The formation mechanisms and morphology of Parariki sinters are primarily the products of substrate shape and size and the specific environment. Silica-rich water reaches subaerial substrates in the outflows through water level changes, wave wash and likely through capillary creep. However, these mechanisms are microfacies dependent, and do not occur everywhere at the study site.

In Microfacies 1-3, fluctuating water levels enable thermal outflows to reach subaerial portions of various substrates. Subsequent cooling and evaporation ensue, allowing dissolved silica to become oversaturated and deposit as continuous layers. Wave wash, caused by the pulsating discharge of thermal water, produces a similar effect. However, this mechanism is largely confined to Microfacies 1, where relatively vigorous vent discharge occurs.

Substrate width and shape governs the extent of siliceous covering. On substrates that are relatively wide and higher above water, silica reaches only the margins, producing a ring-like structure. Continuous accumulation of silica between spicules can form a rim (cf. Handley 2004), which, if high enough, blocks further silica deposition inwards. Smaller substrates (e.g., pumice pebbles), in turn, allow silica-rich water to reach surfaces evenly, resulting in sinters that cover the entire original surface. A similar process was suggested to form thrombolites at Lake Clifton, Western Australia (Moore and Burne 1994), and micro-atolls in modern corals (Stoddard and Scoffin 1979). In these two cases, upward growth is constrained by local water level, and subaerial exposure of the upper surfaces restricts growth to the margins (Stoddard and Scoffin 1979; Moore and Burne 1994).

• Problem to solve:
Answer these from the passage on Parariki sinters.
1. To which microfacies is wave wash largely confined?
2. What structure forms on relatively wide substrates that sit higher above water?
3. Where were thrombolites suggested to form by a similar process?

• Records provided:
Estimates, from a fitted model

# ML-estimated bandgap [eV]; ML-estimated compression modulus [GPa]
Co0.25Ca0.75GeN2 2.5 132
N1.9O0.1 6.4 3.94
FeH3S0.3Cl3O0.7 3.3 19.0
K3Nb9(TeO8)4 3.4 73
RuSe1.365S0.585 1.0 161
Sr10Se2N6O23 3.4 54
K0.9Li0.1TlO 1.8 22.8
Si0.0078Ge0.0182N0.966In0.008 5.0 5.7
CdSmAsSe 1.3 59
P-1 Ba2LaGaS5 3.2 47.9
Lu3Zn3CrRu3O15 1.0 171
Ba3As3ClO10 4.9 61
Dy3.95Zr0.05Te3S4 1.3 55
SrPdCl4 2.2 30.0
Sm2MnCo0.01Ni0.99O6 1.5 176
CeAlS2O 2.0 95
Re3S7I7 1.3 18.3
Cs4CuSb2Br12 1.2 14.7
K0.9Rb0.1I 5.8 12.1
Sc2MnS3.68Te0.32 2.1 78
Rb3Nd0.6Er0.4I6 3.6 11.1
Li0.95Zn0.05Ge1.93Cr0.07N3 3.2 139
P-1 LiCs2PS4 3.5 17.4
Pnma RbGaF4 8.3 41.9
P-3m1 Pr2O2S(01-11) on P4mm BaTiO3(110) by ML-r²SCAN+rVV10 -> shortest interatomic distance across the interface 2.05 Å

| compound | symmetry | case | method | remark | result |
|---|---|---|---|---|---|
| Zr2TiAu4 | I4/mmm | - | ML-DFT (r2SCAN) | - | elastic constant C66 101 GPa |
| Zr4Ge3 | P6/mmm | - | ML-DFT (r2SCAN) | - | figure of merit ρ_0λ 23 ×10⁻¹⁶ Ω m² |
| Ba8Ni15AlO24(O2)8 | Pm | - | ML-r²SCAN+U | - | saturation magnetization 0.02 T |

• Output:
1. Microfacies 1.
2. A ring-like structure.
3. Lake Clifton, Western Australia.